Thursday, July 02, 2009
One of the funnier Steve Martin movies is "The Jerk," and one of the funnier scenes in it is when Navin Johnson (Martin's character) gets excited when the new phone book arrives and he is listed in it for the first time, thus validating that he is somebody.
Last evening, when I happened to walk out to the end of the driveway, I noticed that the new Verizon phone book had been delivered, but, alas, it was the Yellow Pages and not the White Pages, so my level of excitement was nil. I could not help but notice that the two most expensive advertisement placements -- a full page on the back cover, and a full page on the inside of the front cover -- were by lawyers who were so thoughtfully asking whether I'd been injured. As an informal survey, is the same true of your phonebooks?
I admit that in the age of Google, I don't use the physical Yellow Pages phone book more than a couple of times per year. Is there something about the target market that prompts ambulance chasers to fork out the big bucks for full page ads in the phone book? And will that change once we enjoy the full fruits of Obamacare?

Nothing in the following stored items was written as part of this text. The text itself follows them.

First-principles data

[r2SCAN+U] CuNiF4 (Pc): bulk modulus = 101 GPa
[r2SCAN+U] CsV(SO4)2 (No. 147): bulk modulus = 30 GPa
[r2SCAN+rVV10] C22H18CuLu2N2O18 (No. 2): bulk modulus = 22 GPa
[r2SCAN] Sr2DyNbO6 (No. 14): bulk modulus = 150 GPa
[r2SCAN] Y2Cu4ZnGe3 (No. 115): bulk modulus = 111 GPa
[r2SCAN+rVV10] BaSr2Ga2 (Cmc21): bulk modulus = 19 GPa
[r2SCAN] Ca2ZrTiN4 (P2/m): bulk modulus = 182 GPa
[r2SCAN] ScTiAu6 (No. 25): bulk modulus = 148 GPa
[r2SCAN] PrOs2B2 (No. 70): bulk modulus = 204 GPa
[r2SCAN+rVV10] Ba6OSe3S2 (C2/m): bulk modulus = 45 GPa
[r2SCAN+rVV10] tellurium trioxide (TeO3) (No. 12): bulk modulus = 61 GPa
[r2SCAN] LaAl (Pbcm): bulk modulus = 55 GPa
[r2SCAN] Li3Au (No. 225): bulk modulus = 36 GPa
[r2SCAN] Na6HF5 (No. 12): bulk modulus = 48 GPa
[r2SCAN] Pd2TaAl (P4/mmm): bulk modulus = 199 GPa
[r2SCAN] Cu2ZnSiSe2S2 (Fmm2): bulk modulus = 79 GPa
[r2SCAN+U] CoMn2Ti3(PO4)6 (No. 1): bulk modulus = 129 GPa
[r2SCAN] lead metagermanate (PbGeO3) (No. 221): bulk modulus = 193 GPa [experiment: bulk modulus = 196 GPa (powder, Birch-Murnaghan fit to diamond-anvil-cell P-V data)]
[r2SCAN] PrY3S6 (P21/m): bulk modulus = 76 GPa
[r2SCAN+rVV10] Hf2Zr3P2Te4 (No. 166): bulk modulus = 62 GPa
[r2SCAN] YScAs (No. 139): bulk modulus = 80 GPa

And, really, what incentive would Navin Johnson have to invent the "Opti-Grab" today?
I assume that Harold Greene's order must have ordained the lawyer ads.
No. No small children and the modern books are too dang small anyway.
I remember when the Los Angeles Yellow Pages, plus the Central and North Western Sections were used for visiting small children at the Big People's table.
The covers of my Yellow Pages are also graced by ambulance chasers. One year, an ambulance chaser ad featured an adult male and female with two children with the disclaimer in small print that this was NOT a picture of the attorney and his family, but of models.